The day after the attacks, a Washington Post-ABC News poll reported that 94 percent of all Americans supported taking military action against the perpetrators, with more than 80 percent favoring a military response even if such strikes led to war. A USA Today/ Gallup/CNN poll showed that 86 percent of its respondents saw the attacks as an act of war against the United States. Columnist Charles Krauthammer captured a growing sense among many Americans when he noted that the attacks had constituted not just a crime but an act of war and that suggestions being aired by some officials that the appropriate response should be to bring those responsible "to justice" were fundamentally wrong-headed. One might bring criminals to justice, Krauthammer remarked, but "you rain destruction on combatants." The perpetrators, he added, were "deadly, vicious warriors and need to be treated as such." He identified the enemy, "whose name many have feared to speak," as radical Islam.

Russia's President Vladimir Putin was on chorus with most of the immediate worldwide reaction when he commented: "What happened today underlines the relevance of the offer of Russia to unite the powers of the international community in the fight against terrorism," a problem he portrayed as "the plague of the 21st century." Within hours of the attacks, Putin spoke over the telephone with the president's national security adviser, Condoleezza Rice, and shortly thereafter sent President Bush a cable declaring that "barbarous terrorist acts aimed against wholly innocent people cause us anger and indignation." Similarly, Britain's Prime Minister Tony Blair said that the perpetrators "have no value for the sanctity of human life." He vowed that Britain would stand "shoulder to shoulder" with the United States. The respected British news weekly The Economist later characterized the events of September 11 as "acts that must be seen as a declaration of war not just on America but on all civilized people."

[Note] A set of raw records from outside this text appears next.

AlB2N3 (Cmc21, No. 36), +2% (001) biaxial strain by r2SCAN meta-GGA => atomic volume 7.4 Å^3/atom
ZnCa4 (I4/m, No. 87) by optB88-vdW => atomic volume 34.5 Å^3/atom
Computed values

InGaZnO4 (amorphous, low density, 4.75 g/cm³), In atom (with a share of the trapped electrons; neighbours O at 2.12, 2.15, 2.18 and 2.32 Å; nearest metal Ga at 2.81 Å; 1.89 Å from the defect) at an O vacancy (charge 0; the missing O was bonded to 1 In and 2 Ga; nearest metals Ga at 1.5 Å, In at 1.9 Å, Ga at 2.7 Å, Zn at 3.2 Å and Zn at 3.3 Å)
functional: DFT (r2SCAN)
remark: not checked against measurements; a learned potential made the glass; with the core hole its sign may differ
In 1s binding energy shift without final-state effects, relative to the In average in the defect-free film: 0.23 eV
In 1s binding energy shift in the initial-state approximation, relative to the same atom without the defect: -0.02 eV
Calculated properties

At the PBE level, Ba₂SrTi₃O₉ [Pmm2] shows a lattice constant a of 3.964 Å, a lattice constant b of 11.89 Å and a lattice constant c of 4.135 Å.

According to PBE, Mg₂HgZn₂Te₅ [R3m] has an electron effective mass of 0.07 m_e.

According to SevenNet-l3i5 (machine-learned potential), the (001) facet of gamma-stannous fluoride (film thickness 6.1 Å) has a surface energy of 0.32 J/m2.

The attacks of September 11 represented something fundamentally new with respect to international terrorism, at least as far as the United States was concerned. They amounted to a wholesale redefinition of the phenomenon, elevating it from being essentially an occasionally lethal nuisance to having become a core strategic threat to U.S. security. Indeed, the conventional image of "terrorism" as it was most commonly understood before September 11 failed utterly to capture the full magnitude of what occurred that grim morning. At bottom, the attacks constituted the first truly unrestrained manifestation of an orchestrated and open-ended campaign of stateless asymmetrical warfare against the United States. Worse yet, they showed a willingness on the part of the perpetrators to cause indiscriminate killing of innocent civilians, to the point of using, without compunction, any and all varieties of weapons that might be available.

Although what eventually became Operation Enduring Freedom, the initial military component of the ensuing U.S. global war on terror, did not begin until October 7, nearly a month later, it was clear from the very first days after the attacks that the Bush administration and the nation would take forceful action in response to the outrage of September 11. Indeed, immediately after President Bush was informed that the second WTC tower had been hit, he recalled that his precise thought at that moment had been: "They have declared war on us, and I made up my mind at that moment that we were going to war." He so informed Vice President Cheney when he finally succeeded in contacting him five minutes after the third hijacked airliner was flown into the Pentagon. It soon became clear that the American response would be multifaceted and would consist not just of military operations but also of focused diplomacy, coalition-building and sustaining, heightened intelligence operations, efforts to track down and freeze or disrupt the financing of al Qaeda's activities, immigration control, enhanced homeland defense, and extensive police work. Yet there was little doubt that the leading edge of this response would be an air-dominated campaign to extirpate bin Laden's al Qaeda network in Afghanistan and that country's ruling Taliban theocracy, which had provided the terrorists safe haven and a base of operations.